Alicia Keys Uses July 4 Post to Highlight Constitutional Rights Debate. (Photo by Alicia Keys / Instagram)
Alicia Keys used America’s 250th birthday to ask a constitutional question. The answer from MAGA-aligned commentators came fast, loud, and angry.
On Saturday, July 4, the Grammy-winning singer posted an Instagram video marking the country’s semiquincentennial by pointing to an unresolved issue in American law: women are still not explicitly guaranteed equal rights under the U.S. Constitution. Keys framed the point less as a partisan attack than as a civic challenge, asking why a nation celebrating 250 years of independence should not also reconsider what freedom means today. Her post directed followers to the People’s Bill of Rights 250, a project asking Americans to imagine new constitutional protections for the future.
The message quickly drew criticism from conservative voices online. Former ESPN anchor Sage Steele challenged Keys on X to name a legal right that men have and women do not. Conservative commentator Libby Emmons made a similar argument, while pastor Jordan Wells accused the singer of creating division during a national celebration. Other critics argued that Keys’ comments overstated the issue.

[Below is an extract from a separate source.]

{"compound": "IrMn2Ru", "space_group": "No. 123", "method": "r²SCAN", "largest spin moment within a sphere [μB]": 3.38, "mean spin splitting in the top 1 eV of filled states [eV]": 0.145, "mean spin splitting in the bottom 1 eV of empty states [eV]": 0.11, "best other order less best altermagnet [meV per magnetic atom]": 13}
{"compound": "β-Cl3Ti", "space_group": "No. 193", "method": "r2SCAN+U+rVV10", "largest spin moment within a sphere [μB]": 0.73, "mean spin splitting in the top 1 eV of filled states [eV]": 0.006, "mean spin splitting in the bottom 1 eV of empty states [eV]": 0.006, "best other order less best altermagnet [meV per magnetic atom]": -0.1}
{"compound": "CrPSeS3", "space_group": "C2/m", "method": "r2SCAN+rVV10", "largest spin moment within a sphere [μB]": 2.77}
{"compound": "RbPaBr5", "space_group": "C2/c", "method": "r2SCAN+rVV10", "largest spin moment within a sphere [μB]": 0.96, "mean spin splitting in the top 1 eV of filled states [eV]": 0.002, "mean spin splitting in the bottom 1 eV of empty states [eV]": 0.006, "best other order less best altermagnet [meV per magnetic atom]": 0.0}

But Keys’ point was not that women have no legal protections at all. The debate centers on the Equal Rights Amendment, or ERA, a proposed constitutional amendment designed to prohibit sex-based discrimination. Congress approved the ERA in 1972 and sent it to the states with a ratification deadline. The amendment later gained the required support from 38 states when Virginia ratified it in 2020, but that happened long after the original deadline had passed.
That timing is why the ERA remains in legal limbo. The National Archives has said the amendment cannot be certified as part of the Constitution because of “established legal, judicial, and procedural decisions.” Archivist Colleen Shogan and Deputy Archivist William J. Bosanko said in December 2024 that new action from Congress or the courts would be needed before the ERA could be formally published.
The issue became even more complicated in January 2025, when then-President Joe Biden stated that he believed the ERA should be recognized as the 28th Amendment and described it as “the law of the land.” However, he did not direct the archivist to publish it, leaving the amendment’s legal status unchanged and still disputed.
For Keys, the timing was the point. A 250th-anniversary celebration invites Americans to look backward, but her video asks viewers to look forward as well. Her critics saw that as an attack on the country’s founding ideals. Her supporters are likely to see it as a reminder that those ideals have often expanded only in response to public pressure.
The backlash also shows how quickly a celebrity post can reopen a legal and political fight that has been simmering for decades. Keys did not introduce a new debate. She pushed an old one back into the center of Independence Day conversation, asking whether equal rights should be assumed, debated, or written plainly into the Constitution.